Loading R packages for Class Exercises

library(tidyverse)



Tweets with #climatechange

The following data is for Class Exercises:

NY_CC_tweets <- read_csv(
  'https://bcdanl.github.io/data/NY_tweets_cc_no_contents.csv')

Variable Description

  • id_user: a unique identification number for a Twitter user whom retweeted to a tweet with #climatechange or #globalwarming.
  • id_city: a unique identification number for a city.
  • FIPS: a unique identification number for a county.

Each row represents an observation of a retweet to a tweet with #climatechange or #globalwarming.
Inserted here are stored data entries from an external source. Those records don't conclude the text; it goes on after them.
First-principles data

Bi2MgSnO6 (No. 14) by r²SCAN, harmonic => r2SCAN frequency of the lowest optical mode at Γ (negative values denote imaginary frequencies) 48 cm^-1, highest zone-centre mode frequency from r²SCAN, neglecting LO–TO splitting 611 cm^-1, ω_min at cell-doubling q-points (r2SCAN, negative if imaginary) 31 cm^-1, most negative vibrational frequency with the r2SCAN meta-GGA (0 if all frequencies are real) 0 cm^-1, highest phonon frequency calculated with r2SCAN 622 cm^-1, avg. phonon freq. (DFT, r2SCAN) 296 cm^-1
Ag2HgSiSe4 (No. 121) by r²SCAN+rVV10, harmonic => r2SCAN frequency of the lowest optical mode at Γ (negative values denote imaginary frequencies) 8 cm^-1, highest zone-centre mode frequency from r²SCAN, neglecting LO–TO splitting 411 cm^-1, ω_min at cell-doubling q-points (r2SCAN, negative if imaginary) -13 cm^-1, most negative vibrational frequency with the r2SCAN meta-GGA (0 if all frequencies are real) -13 cm^-1, highest phonon frequency calculated with r2SCAN 425 cm^-1
MgAl2GeN4 (No. 31) by r²SCAN, harmonic => r2SCAN frequency of the lowest optical mode at Γ (negative values denote imaginary frequencies) 180 cm^-1, highest zone-centre mode frequency from r²SCAN, neglecting LO–TO splitting 802 cm^-1, ω_min at cell-doubling q-points (r2SCAN, negative if imaginary) 136 cm^-1, most negative vibrational frequency with the r2SCAN meta-GGA (0 if all frequencies are real) 0 cm^-1, highest phonon frequency calculated with r2SCAN 878 cm^-1, avg. phonon freq. (DFT, r2SCAN) 489 cm^-1
Cu2ZnSnSe2S2 (No. 42) by r²SCAN, harmonic => r2SCAN frequency of the lowest optical mode at Γ (negative values denote imaginary frequencies) 64 cm^-1, highest zone-centre mode frequency from r²SCAN, neglecting LO–TO splitting 316 cm^-1, ω_min at cell-doubling q-points (r2SCAN, negative if imaginary) 46 cm^-1, highest phonon frequency calculated with r2SCAN 328 cm^-1, avg. phonon freq. (DFT, r2SCAN) 169 cm^-1, edge wavenumber ratio ν_high/ν_low for the first gap in the r2SCAN lattice vibration spectrum (1 in the absence of a gap) 1.04
hexagonal antiperovskite Ba3SbN (P63/mmc) by r²SCAN, harmonic => r2SCAN frequency of the lowest optical mode at Γ (negative values denote imaginary frequencies) 30 cm^-1, highest zone-centre mode frequency from r²SCAN, neglecting LO–TO splitting 447 cm^-1, ω_min at cell-doubling q-points (r2SCAN, negative if imaginary) 6 cm^-1, most negative vibrational frequency with the r2SCAN meta-GGA (0 if all frequencies are real) 0 cm^-1, highest phonon frequency calculated with r2SCAN 447 cm^-1, avg. phonon freq. (DFT, r2SCAN) 122 cm^-1
CdAlSbTe (Pmn21) by r²SCAN+rVV10, harmonic => r2SCAN frequency of the lowest optical mode at Γ (negative values denote imaginary frequencies) 32 cm^-1, highest zone-centre mode frequency from r²SCAN, neglecting LO–TO splitting 328 cm^-1, ω_min at cell-doubling q-points (r2SCAN, negative if imaginary) 22 cm^-1, most negative vibrational frequency with the r2SCAN meta-GGA (0 if all frequencies are real) 0 cm^-1, highest phonon frequency calculated with r2SCAN 329 cm^-1, avg. phonon freq. (DFT, r2SCAN) 150 cm^-1
ordered Rb0.5Na0.5Hg2 (No. 191) by r²SCAN+rVV10, harmonic => r2SCAN frequency of the lowest optical mode at Γ (negative values denote imaginary frequencies) 27 cm^-1, highest zone-centre mode frequency from r²SCAN, neglecting LO–TO splitting 132 cm^-1, ω_min at cell-doubling q-points (r2SCAN, negative if imaginary) 10 cm^-1, most negative vibrational frequency with the r2SCAN meta-GGA (0 if all frequencies are real) 0 cm^-1, highest phonon frequency calculated with r2SCAN 138 cm^-1, avg. phonon freq. (DFT, r2SCAN) 68 cm^-1
AgCuGa2O4 (No. 187) by r²SCAN, harmonic => r2SCAN frequency of the lowest optical mode at Γ (negative values denote imaginary frequencies) 44 cm^-1, highest zone-centre mode frequency from r²SCAN, neglecting LO–TO splitting 741 cm^-1, ω_min at cell-doubling q-points (r2SCAN, negative if imaginary) 20 cm^-1, most negative vibrational frequency with the r2SCAN meta-GGA (0 if all frequencies are real) 0 cm^-1, highest phonon frequency calculated with r2SCAN 758 cm^-1, avg. phonon freq. (DFT, r2SCAN) 338 cm^-1
Ni3PdGe4 (P21/m) by r²SCAN, harmonic => r2SCAN frequency of the lowest optical mode at Γ (negative values denote imaginary frequencies) 63 cm^-1, highest zone-centre mode frequency from r²SCAN, neglecting LO–TO splitting 275 cm^-1, ω_min at cell-doubling q-points (r2SCAN, negative if imaginary) 36 cm^-1, most negative vibrational frequency with the r2SCAN meta-GGA (0 if all frequencies are real) 0 cm^-1, highest phonon frequency calculated with r2SCAN 275 cm^-1, avg. phonon freq. (DFT, r2SCAN) 173 cm^-1
CsGaO2 (No. 227) by r²SCAN, harmonic => r2SCAN frequency of the lowest optical mode at Γ (negative values denote imaginary frequencies) -138 cm^-1, highest zone-centre mode frequency from r²SCAN, neglecting LO–TO splitting 901 cm^-1, ω_min at cell-doubling q-points (r2SCAN, negative if imaginary) -138 cm^-1, most negative vibrational frequency with the r2SCAN meta-GGA (0 if all frequencies are real) -138 cm^-1, highest phonon frequency calculated with r2SCAN 901 cm^-1
MnTaO4 (P-1) by harmonic phonons (r²SCAN, with PBEsol+U's Born charges) => r2SCAN frequency of the lowest optical mode at Γ (negative values denote imaginary frequencies) 105 cm^-1, highest zone-centre mode frequency from r²SCAN, neglecting LO–TO splitting 807 cm^-1, ω_min at cell-doubling q-points (r2SCAN, negative if imaginary) 70 cm^-1, most negative vibrational frequency with the r2SCAN meta-GGA (0 if all frequencies are real) 0 cm^-1, highest phonon frequency calculated with r2SCAN 823 cm^-1, avg. phonon freq. (DFT, r2SCAN) 380 cm^-1
Ti4CN (No. 74) by r²SCAN, harmonic => r2SCAN frequency of the lowest optical mode at Γ (negative values denote imaginary frequencies) 205 cm^-1, highest zone-centre mode frequency from r²SCAN, neglecting LO–TO splitting 730 cm^-1, ω_min at cell-doubling q-points (r2SCAN, negative if imaginary) 83 cm^-1, most negative vibrational frequency with the r2SCAN meta-GGA (0 if all frequencies are real) 0 cm^-1, highest phonon frequency calculated with r2SCAN 730 cm^-1, avg. phonon freq. (DFT, r2SCAN) 363 cm^-1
Simulation summary

## GaAlSe2, Bi substituting for Se (next to 3 Ga) in a sheet, 5.56% Bi
r²SCAN results
vertical distance between the top and bottom atoms: 5.359 Å
⟨d⟩ from the doped site to its 3 NNs: 2.757 Å
relative change in area per atom: 0.326 %

## Zr8Ga4BC3 (space group R-3m)
r²SCAN results
calculated energy band gap: 0.00 eV

## PdSn5 intermetallic (space group Fmmm, no. 69), gold on the palladium site, sublattice concentration 1/4
r²SCAN results
density of states N(E) averaged over approximately EF ± 0.4 eV: 0.430 states/eV per atom

## LaRuSn3 intermetallic (space group I4mm, no. 107), (100) surface plane, film thickness 9.5 Å
GGA-PBEsol results
calculated energy band gap: 0.00 eV
observed: bulk LaRuSn3 (Pr3Rh4Sn13 type, Pm-3n): band gap = 0 eV (a metal, no gap)

## Bi2STeCl2 (space group P3m1)
r2SCAN0 results
calculated largest energy gap near the Fermi level: 2.328 eV
calculated E_LUMO − E_HOMO: 2.328 eV

## Fe2P2O7 (space group C2/m)
mBEEF results
maximum spin magnetic moment on a single atom: 3.705 μ_B

## Ruddlesden-Popper Ba2ZrO4 (space group I4/mmm), (100) surface, 10.4 Å film
PET-OMAD-S (machine-learned potential) results
specific surface energy: 0.93 J m⁻²

## scheelite-type ScVO4, copper on the vanadium site, sublattice concentration 1/10
r2SCAN+D3(BJ)-ATM results
net magnetic moment of the simulation cell (spin only): 4 μ_B
maximum spin magnetic moment on a single atom: 1.036 μ_B

## titanium molybdenum silicide (Ti3Mo2Si3) (space group Amm2, no. 38), neutral titanium monovacancy (8-fold site), periodic cell with 32 atoms
r²SCAN results
avg. 1NN radial relaxation around the defect (+ outward, − inward): -0.101 Å
largest atomic shift in the host crystal: 0.239 Å

## barium lanthanum ruthenium germanide (BaLaRu2Ge2) (space group P4mm, no. 99), neutral germanium monovacancy (site 2 of 2), periodic cell with 24 atoms
r²SCAN results
avg. 1NN radial relaxation around the defect (+ outward, − inward): 0.082 Å
largest atomic shift in the host crystal: 0.192 Å

## calcium cobalt molybdenum oxide (Ca2CoMoO6) (space group I4/m, no. 87)
DFT-LDA results
remark: doubtful: it includes the strain energy of another functional's geometry
formation energy: -2.55 eV/atom

## body-centered cubic V
WC results
volume per atom: 13.1 Å³ per atom
observed: volume = 13.89 Å³/atom (diffraction)

## iridium oxide (IrO2) (space group P4_2/mnm, no. 136), (101) surface plane, film thickness 5.2 Å
DFT-LDA results
density of states N(E) averaged over approximately EF ± 0.2 eV: 0.727 states/eV per atom

## AlB2-type TaB2 (space group P6/mmm), Al substituting for Ta, 12.5% Al
HSE results
density of states N(E) averaged over approximately EF ± 0.4 eV: 0.260 states/eV per atom

## hafnium niobium tungsten carbide (HfNb3WC5) (space group R3m, no. 160), titanium on the tungsten site, sublattice concentration 1/4
r²SCAN results
lattice parameter a: 3.174 Å
cell length c: 38.79 Å
⟨d⟩ from the doped site to its 6 NNs: 2.194 Å
relative change in volume per atom: -0.043 %

## Ti2Pt intermetallic, film with its surfaces parallel to the (100) planes, around 8 Å in thickness
GGA-PBEsol results
lattice parameter a: 3.132 Å
cell parameter along the b axis: 9.487 Å
⟨dNN⟩: 2.647 Å
vertical distance between the top and bottom atoms: 6.165 Å

## NbMo3 (space group Fm-3m)
r2SCAN-L results
remark: doubtful: it includes the strain energy of another functional's geometry
formation energy: -0.09 eV/atom

## AlGa3Te10 (space group P1)
PET-OMAD-S+D3(BJ) (machine-learned potential) results
bulk elastic modulus: 33 GPa

## Ca2CuFeO3Se (space group P4/nmm), (100) surface, 3.8 Å film
GGA-PBEsol results
⟨dNN⟩: 2.090 Å
separation of the film's two opposite outermost atomic planes: 4.149 Å
minimum atomic pair distance r_min: 1.860 Å

## zirconium telluride (ZrTe2) (space group R-3m, no. 166), nanosheet, 1L nanosheet
rVV10 results
remark: doubtful
work function: 4.96 eV

## NbCoCuIn intermetallic (space group F-43m, no. 216), (110) surface plane, film thickness 10.8 Å
vdW-DF-cx results
remark: doubtful: it includes the strain energy of another functional's geometry
specific surface energy: 2.08 J m⁻²

## In3Al2P3Sb2 (space group Cm, no. 8), nitrogen on the phosphorus site (site 3 of 3), sublattice concentration 1/9
r²SCAN results
lattice parameter a: 13.80 Å
cell parameter along the b axis: 4.191 Å
cell length c: 10.20 Å
⟨d⟩ from the doped site to its 4 NNs: 2.128 Å
relative change in volume per atom: -3.661 %

## VB2F8 (space group C2/m, no. 12), neutral fluorine monovacancy (site 1 of 3), periodic cell with 33 atoms
r2SCAN+rVV10 results
calculated largest energy gap near the Fermi level: 2.088 eV
calculated E_LUMO − E_HOMO: 2.088 eV

## Y2Sc4InN7 (space group R-3m), Hf substituting for Sc (site 2 of 2), 1 in 12
r²SCAN results
remark: doubtful
cell length c: 55.91 Å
Calculated properties

At the r2SCAN level, Mn2Ge (P63/mmc) shows an electrons per atom (filled shells, Mn 3d) of 5.7, a band centre from the Fermi level (filled shells, Mn 3d) of -2.98 eV, an electrons per atom (filled shells, Ge 4s) of 1.5, a band centre from the Fermi level (filled shells, Ge 4s) of -9.65 eV, an electrons per atom (filled shells, Ge 4p) of 3.5 and a band centre from the Fermi level (filled shells, Ge 4p) of -3.98 eV.
According to r2SCAN, Co₂Rh₄Ir₅ (C2/m) has a states at the Fermi level per eV per atom of its element (Co 3d) of 1.20, a states at the Fermi level per eV per atom of its element (Rh 4d) of 1.07 and a states at the Fermi level per eV per atom of its element (Ir 5d) of 0.87.
According to r2SCAN+U, β-copper pyroarsenate has a mean Bader charge (Cu) of 1.34 e, a mean Bader charge (As) of 2.89 e and a mean Bader charge (O) of -1.21 e.
At the r2SCAN level, Ba3Ni2P4 (C2/m) shows a resistivity times mean free path along worst axis of 130 ×10⁻¹⁶ Ω m².
At the r2SCAN+U level, quadruple perovskite YCu₃Mn₄O₁₂ shows an interband ε2 (0.5 eV) of 4.8, an interband ε2 (0.75 eV) of 1.9, an interband ε2 (1 eV) of 2.0, an interband ε2 (1.25 eV) of 2.7, an interband ε2 (1.5 eV) of 3.0 and an interband ε2 (2 eV) of 4.3.
According to r2SCAN+rVV10, CaFe(NO)(CN)5·4H2O (P-1) has a formation energy of -0.5 eV per atom.
According to r2SCAN, Pd₂AuF₈ (C2/m) has a bulk over shear modulus of 2.65, a longitudinal sound speed of 3.27 km/s, a transverse sound speed of 1.64 km/s, a mean sound speed of 1.84 km/s, a Debye temperature of 225 K and a minimum lattice thermal conductivity of 0.62 W/(m K).
According to r2SCAN, RuTeSe (P2₁/c) has a mean Bader charge (Ru) of 0.17 e, a mean Bader charge (Te) of 0.19 e and a mean Bader charge (Se) of -0.36 e.
At the r2SCAN+rVV10 level, CaNb₂F₁₂ (C2) shows a bulk over shear modulus of 1.69, a longitudinal sound speed of 3.01 km/s, a transverse sound speed of 1.73 km/s, a mean sound speed of 1.92 km/s, a Debye temperature of 236 K and a minimum lattice thermal conductivity of 0.61 W/(m K).
At the r2SCAN level, PdGaSn₃ (C2/m) shows a mean Bader charge (Pd) of -0.86 e, a mean Bader charge (Ga) of 0.25 e and a mean Bader charge (Sn) of 0.20 e.
According to r2SCAN, Rh₃Pt₂Ga₃ (Immm) has a plasma frequency of 3.97 eV, a rms Fermi velocity of 3.60 ×10⁵ m/s, a resistivity times mean free path of 13.1 ×10⁻¹⁶ Ω m², a lowest plasma frequency of 3.77 eV, a highest plasma frequency of 4.15 eV and a resistivity times mean free path along best axis of 11.4 ×10⁻¹⁶ Ω m².
According to r2SCAN+U, NiCo₃(PO₄)₄ (Pm) has a bulk modulus of 66 GPa.
According to r2SCAN, Ge₄Se₃S (Pmn2₁) has a field gradient Vzz (S) of 2.66 ×10²¹ V/m², a field gradient's asymmetry (S) of 0.32, a quadrupole coupling size (S) of 4.46 MHz and a highest NQR line (S) of 2.27 MHz.
At the r2SCAN level, Pd₆TeSe (Amm2) shows a mean Bader basin volume (Pd) of 16.1 Å³, a mean Bader basin volume (Te) of 18.8 Å³ and a mean Bader basin volume (Se) of 16.7 Å³.
According to r2SCAN, BaOs₂Si₂ (Fddd) has a states at the Fermi level per eV per atom of its element (Ba 5d) of 0.15, a states at the Fermi level per eV per atom of its element (Os 5d) of 0.36 and a states at the Fermi level per eV per atom of its element (Si 3p) of 0.12.
According to r2SCAN, Sc₅Rh₂ (C2/c) has a reflectance (450 nm) of 42 %, a reflectance (550 nm) of 49 %, a reflectance (633 nm) of 53 % and a reflectance (650 nm) of 53 %.
According to r2SCAN+rVV10, C₅H₆AgNO₃ (P2₁/c) has a nearest neighbours (N–H) of 1.02 Å, a nearest neighbours (C–H) of 1.09 Å, a nearest neighbours (C–O) of 1.24 Å and a nearest neighbours (Ag–O) of 2.18 Å.
According to r2SCAN, Zr₃RuS₆ (R-3) has an interband ε2 (0.5 eV) of 33, an interband ε2 (0.75 eV) of 22, an interband ε2 (1 eV) of 17, an interband ε2 (1.25 eV) of 12, an interband ε2 (1.5 eV) of 10 and an interband ε2 (2 eV) of 7.0.
At the r2SCAN level, YCrNpO₆ (P-31c) shows a magnetic moment of 0.4 μB per atom.
At the r2SCAN level, Au8In2Ge (Immm) shows a mean Bader basin volume (Au) of 19.9 Å³, a mean Bader basin volume (In) of 17.4 Å³ and a mean Bader basin volume (Ge) of 15.5 Å³.
At the r2SCAN level, YSc₄Al₂ (R-3m) shows an absorption of a small sphere in water (400 to 700 nm) of 16 μm²/μm³ and an absorption of a small sphere in water (700 to 1350 nm) of 5.9 μm²/μm³.
At the r2SCAN level, BaNi₂In₃ (Cmcm) shows an interband ε2 (0.5 eV) of 77, an interband ε2 (0.75 eV) of 35, an interband ε2 (1 eV) of 25, an interband ε2 (1.25 eV) of 21, an interband ε2 (1.5 eV) of 18 and an interband ε2 (2 eV) of 15.
According to r2SCAN + SOC, KRhO₂ (R-3m) has a r2SCAN gap with the coupling of 1.78 eV.
At the r2SCAN+rVV10 level, SrUP₂S₈ (P4₂/mbc) shows a sizes of spin moments (with spin-orbit coupling, U) of 1.80 μB and a net spin moment (with spin-orbit coupling) of 1.88 μB per formula unit.
At the HSE06 level, Rb₃CdF₆ (P2₁/c) shows a sizes of the largest moments within atomic spheres (Cd) of 0.23 μB and a sizes of the largest moments within atomic spheres (F) of 0.22 μB.
At the r2SCAN+rVV10 level, C14H19NO (P21) shows an energy above hull of 115 meV/atom, a cohesive energy of 4.72 eV/atom and a density of 1.24 g/cm³.
According to r2SCAN, RbSrRhF6 (Imma) has a volume of 17 Å³ per atom.
According to HSE06, Ca₂Rh₃O₈ (C2/m) has a sizes of the largest moments within atomic spheres (Rh) of 0.55 μB and a sizes of the largest moments within atomic spheres (O) of 0.27 μB.
At the r2SCAN+U level, MnCrGeF6 (Cc) shows an elastic constant (C44) of 10.2 GPa, an elastic constant (C55) of 10.2 GPa, an elastic constant (C66) of 12.4 GPa, an elastic constant (C15) of -2.5 GPa, an elastic constant (C25) of 3.9 GPa and an elastic constant (C35) of -0.3 GPa.
According to r2SCAN, HfTiGe (I4/mmm) has a nearest neighbours (Ti–Ti) of 2.69 Å, a nearest neighbours (Ti–Ge) of 2.72 Å and a nearest neighbours (Hf–Ge) of 2.78 Å.
According to r2SCAN, LaNiZnN (P4/nmm) has a states at the Fermi level of 0.20 per eV per atom.
According to HSE06, Na₄Pd₃O₈ (R-3m) has a computed band gap of 2.6 eV.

Each row includes a Twitter user’s geographic information at city or county levels (variables FIPS, county, city) as well as information about timing when a Twitter user retweeted (variables year, month, day, hour, minute, second).

Q1a

How many Twitter users retweeted on the date, January 1, 2017?



Q1b

Which city is with the third highest number of retweets on the date, December 1, 2017?



Q1c

For each year, find the top 5 Twitter users in NY state in terms of the number of retweets they made in NY state. In which city and county do these users live in?



Q1d

Summarize the data set into the data frame with county and month levels of retweets with the following variables:

  • FIPS, county, year, month;
  • n_retweets: the number of retweets in year YYYY and month MM from county C.

The unique() or distinct() functions can be used to keep only unique/distinct rows from a data frame.



Q1e

Describe the relationship between the number of retweets and county using ggplot. Make a simple comment on your plot.